> EXERCISE REQUIREMENTS
In the listing that follows, the lines starting at the one containing "W -1.059 -16.79 -9.402" and ending at the one containing "O 4.175 -11.957 -7.654" are to be returned exactly, both boundary lines included, and no others.

> THE DATA
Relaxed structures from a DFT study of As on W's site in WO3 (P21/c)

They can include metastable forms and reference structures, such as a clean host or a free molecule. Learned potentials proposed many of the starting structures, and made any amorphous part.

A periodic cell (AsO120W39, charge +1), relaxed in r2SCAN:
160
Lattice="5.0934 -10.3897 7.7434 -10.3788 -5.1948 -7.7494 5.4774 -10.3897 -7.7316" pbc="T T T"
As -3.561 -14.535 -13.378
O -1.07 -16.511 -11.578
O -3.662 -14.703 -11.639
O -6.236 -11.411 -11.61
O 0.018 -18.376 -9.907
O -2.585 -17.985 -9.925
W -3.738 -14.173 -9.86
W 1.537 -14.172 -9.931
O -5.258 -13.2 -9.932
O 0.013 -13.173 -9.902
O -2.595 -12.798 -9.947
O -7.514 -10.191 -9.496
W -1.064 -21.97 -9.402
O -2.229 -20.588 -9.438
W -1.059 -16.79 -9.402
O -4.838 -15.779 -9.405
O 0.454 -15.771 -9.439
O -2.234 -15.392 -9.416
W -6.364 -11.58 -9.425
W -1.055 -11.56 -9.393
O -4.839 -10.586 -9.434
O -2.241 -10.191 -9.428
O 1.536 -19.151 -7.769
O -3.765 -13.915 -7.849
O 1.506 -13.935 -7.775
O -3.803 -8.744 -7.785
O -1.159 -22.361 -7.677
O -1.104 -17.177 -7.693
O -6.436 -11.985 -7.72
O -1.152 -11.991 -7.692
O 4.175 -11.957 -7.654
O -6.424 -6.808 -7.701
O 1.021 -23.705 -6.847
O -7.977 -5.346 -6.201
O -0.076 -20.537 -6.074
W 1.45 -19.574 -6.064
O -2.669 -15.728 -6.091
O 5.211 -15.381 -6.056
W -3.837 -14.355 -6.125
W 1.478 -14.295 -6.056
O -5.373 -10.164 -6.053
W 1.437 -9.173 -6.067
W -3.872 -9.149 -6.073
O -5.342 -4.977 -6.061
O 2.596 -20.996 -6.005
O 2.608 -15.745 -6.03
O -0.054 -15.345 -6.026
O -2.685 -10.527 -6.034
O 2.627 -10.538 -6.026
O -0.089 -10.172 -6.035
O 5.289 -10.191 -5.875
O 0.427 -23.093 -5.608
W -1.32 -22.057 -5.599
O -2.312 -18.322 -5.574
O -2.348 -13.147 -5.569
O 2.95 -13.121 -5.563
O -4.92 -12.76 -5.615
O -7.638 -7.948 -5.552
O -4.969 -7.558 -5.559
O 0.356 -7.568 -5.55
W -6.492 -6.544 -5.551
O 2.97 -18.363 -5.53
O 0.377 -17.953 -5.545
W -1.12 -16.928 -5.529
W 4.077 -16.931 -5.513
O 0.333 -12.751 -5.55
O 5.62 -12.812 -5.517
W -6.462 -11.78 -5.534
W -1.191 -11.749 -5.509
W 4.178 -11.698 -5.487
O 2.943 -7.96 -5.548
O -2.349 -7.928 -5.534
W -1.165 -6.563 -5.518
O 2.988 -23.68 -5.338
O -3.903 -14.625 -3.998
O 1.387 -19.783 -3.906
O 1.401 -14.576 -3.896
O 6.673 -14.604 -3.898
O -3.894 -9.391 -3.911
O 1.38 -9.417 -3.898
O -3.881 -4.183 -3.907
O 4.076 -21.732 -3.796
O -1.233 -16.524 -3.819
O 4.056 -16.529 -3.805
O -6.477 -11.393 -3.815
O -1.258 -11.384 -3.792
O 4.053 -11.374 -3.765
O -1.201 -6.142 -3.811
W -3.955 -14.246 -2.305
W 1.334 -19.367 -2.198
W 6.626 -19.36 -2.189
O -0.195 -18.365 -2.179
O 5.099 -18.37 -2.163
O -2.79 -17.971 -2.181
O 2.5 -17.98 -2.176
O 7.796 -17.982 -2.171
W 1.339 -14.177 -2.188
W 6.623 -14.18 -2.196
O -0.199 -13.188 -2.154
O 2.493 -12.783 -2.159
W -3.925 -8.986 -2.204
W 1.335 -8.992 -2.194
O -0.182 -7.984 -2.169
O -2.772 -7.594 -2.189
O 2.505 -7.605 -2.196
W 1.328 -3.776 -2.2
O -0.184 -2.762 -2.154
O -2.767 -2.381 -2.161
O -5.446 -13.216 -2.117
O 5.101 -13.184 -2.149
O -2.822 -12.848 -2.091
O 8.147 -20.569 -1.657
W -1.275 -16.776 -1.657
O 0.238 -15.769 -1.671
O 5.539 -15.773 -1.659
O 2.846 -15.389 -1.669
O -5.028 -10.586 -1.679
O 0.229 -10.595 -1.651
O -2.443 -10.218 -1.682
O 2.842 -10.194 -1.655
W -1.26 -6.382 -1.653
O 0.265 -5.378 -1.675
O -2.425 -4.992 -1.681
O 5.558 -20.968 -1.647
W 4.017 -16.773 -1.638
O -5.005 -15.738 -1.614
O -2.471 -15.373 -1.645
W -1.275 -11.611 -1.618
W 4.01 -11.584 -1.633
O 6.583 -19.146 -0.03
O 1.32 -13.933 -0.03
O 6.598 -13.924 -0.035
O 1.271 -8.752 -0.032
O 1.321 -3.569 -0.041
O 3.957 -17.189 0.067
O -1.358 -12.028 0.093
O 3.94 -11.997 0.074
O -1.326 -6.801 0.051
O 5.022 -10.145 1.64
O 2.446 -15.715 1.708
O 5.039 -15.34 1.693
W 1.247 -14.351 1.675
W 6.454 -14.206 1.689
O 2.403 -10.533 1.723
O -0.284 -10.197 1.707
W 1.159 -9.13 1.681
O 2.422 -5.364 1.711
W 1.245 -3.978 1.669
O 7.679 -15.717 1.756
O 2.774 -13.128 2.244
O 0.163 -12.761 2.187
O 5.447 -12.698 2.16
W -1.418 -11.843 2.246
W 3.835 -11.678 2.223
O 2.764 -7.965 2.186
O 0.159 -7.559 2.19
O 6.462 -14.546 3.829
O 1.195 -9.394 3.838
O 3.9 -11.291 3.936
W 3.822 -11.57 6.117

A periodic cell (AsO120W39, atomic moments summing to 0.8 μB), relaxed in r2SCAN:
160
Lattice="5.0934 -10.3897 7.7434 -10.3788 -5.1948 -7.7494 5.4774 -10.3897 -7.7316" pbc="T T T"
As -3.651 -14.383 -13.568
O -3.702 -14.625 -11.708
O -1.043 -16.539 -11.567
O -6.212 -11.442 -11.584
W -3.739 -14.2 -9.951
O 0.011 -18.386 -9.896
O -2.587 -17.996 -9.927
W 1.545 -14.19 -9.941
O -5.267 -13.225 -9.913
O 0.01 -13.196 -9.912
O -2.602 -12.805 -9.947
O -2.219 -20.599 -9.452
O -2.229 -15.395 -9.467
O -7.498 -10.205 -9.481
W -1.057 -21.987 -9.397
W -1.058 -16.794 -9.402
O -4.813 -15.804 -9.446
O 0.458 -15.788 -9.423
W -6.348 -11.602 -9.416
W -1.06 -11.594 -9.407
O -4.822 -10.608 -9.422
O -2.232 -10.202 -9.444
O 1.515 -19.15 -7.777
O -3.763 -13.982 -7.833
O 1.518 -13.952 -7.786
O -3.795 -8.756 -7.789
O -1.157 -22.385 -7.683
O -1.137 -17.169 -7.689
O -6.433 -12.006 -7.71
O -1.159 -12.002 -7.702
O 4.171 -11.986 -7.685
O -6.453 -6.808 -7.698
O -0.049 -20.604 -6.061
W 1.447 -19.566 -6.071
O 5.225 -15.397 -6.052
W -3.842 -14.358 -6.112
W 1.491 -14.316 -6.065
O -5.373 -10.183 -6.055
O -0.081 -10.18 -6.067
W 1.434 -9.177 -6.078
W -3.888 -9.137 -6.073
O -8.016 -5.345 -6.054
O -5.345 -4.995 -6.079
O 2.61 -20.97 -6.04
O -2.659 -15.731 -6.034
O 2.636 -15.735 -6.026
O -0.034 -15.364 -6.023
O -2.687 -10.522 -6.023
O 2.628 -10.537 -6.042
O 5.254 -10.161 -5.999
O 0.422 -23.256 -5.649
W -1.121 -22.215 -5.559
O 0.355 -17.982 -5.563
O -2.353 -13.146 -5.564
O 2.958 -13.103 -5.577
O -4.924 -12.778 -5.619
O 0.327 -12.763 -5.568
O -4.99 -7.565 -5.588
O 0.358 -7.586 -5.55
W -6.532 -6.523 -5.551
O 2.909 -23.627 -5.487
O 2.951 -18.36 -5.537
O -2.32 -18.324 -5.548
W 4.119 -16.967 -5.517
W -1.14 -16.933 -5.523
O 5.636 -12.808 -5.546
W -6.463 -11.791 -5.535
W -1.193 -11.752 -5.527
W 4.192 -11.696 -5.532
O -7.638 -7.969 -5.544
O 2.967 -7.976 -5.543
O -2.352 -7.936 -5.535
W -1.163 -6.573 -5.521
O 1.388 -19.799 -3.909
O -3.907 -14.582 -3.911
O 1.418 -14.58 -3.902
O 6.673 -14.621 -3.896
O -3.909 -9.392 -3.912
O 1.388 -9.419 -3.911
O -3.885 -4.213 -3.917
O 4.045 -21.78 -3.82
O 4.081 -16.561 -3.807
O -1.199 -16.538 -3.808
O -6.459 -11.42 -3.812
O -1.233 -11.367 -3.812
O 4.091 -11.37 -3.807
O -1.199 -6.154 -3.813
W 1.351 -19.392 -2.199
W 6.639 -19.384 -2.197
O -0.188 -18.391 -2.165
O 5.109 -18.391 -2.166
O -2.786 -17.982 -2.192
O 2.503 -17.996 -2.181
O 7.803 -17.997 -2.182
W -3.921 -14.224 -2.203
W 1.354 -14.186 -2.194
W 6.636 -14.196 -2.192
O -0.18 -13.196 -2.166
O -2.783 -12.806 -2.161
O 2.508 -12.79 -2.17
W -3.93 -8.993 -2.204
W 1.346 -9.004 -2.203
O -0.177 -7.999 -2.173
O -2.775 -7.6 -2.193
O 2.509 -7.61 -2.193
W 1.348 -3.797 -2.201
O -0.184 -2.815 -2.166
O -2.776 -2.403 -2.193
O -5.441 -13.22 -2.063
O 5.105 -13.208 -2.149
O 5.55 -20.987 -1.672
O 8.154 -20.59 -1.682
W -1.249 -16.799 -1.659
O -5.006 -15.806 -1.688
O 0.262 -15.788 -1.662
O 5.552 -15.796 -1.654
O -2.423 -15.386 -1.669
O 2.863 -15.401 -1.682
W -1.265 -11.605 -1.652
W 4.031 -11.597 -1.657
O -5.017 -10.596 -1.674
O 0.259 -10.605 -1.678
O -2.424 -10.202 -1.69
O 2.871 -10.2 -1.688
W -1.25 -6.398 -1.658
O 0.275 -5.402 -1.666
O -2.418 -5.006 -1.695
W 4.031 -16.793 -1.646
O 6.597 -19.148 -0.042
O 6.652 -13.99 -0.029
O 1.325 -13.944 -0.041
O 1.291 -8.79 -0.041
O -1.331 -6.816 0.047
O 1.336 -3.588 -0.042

> TASK RESULT
W -1.059 -16.79 -9.402
O -4.838 -15.779 -9.405
O 0.454 -15.771 -9.439
O -2.234 -15.392 -9.416
W -6.364 -11.58 -9.425
W -1.055 -11.56 -9.393
O -4.839 -10.586 -9.434
O -2.241 -10.191 -9.428
O 1.536 -19.151 -7.769
O -3.765 -13.915 -7.849
O 1.506 -13.935 -7.775
O -3.803 -8.744 -7.785
O -1.159 -22.361 -7.677
O -1.104 -17.177 -7.693
O -6.436 -11.985 -7.72
O -1.152 -11.991 -7.692
O 4.175 -11.957 -7.654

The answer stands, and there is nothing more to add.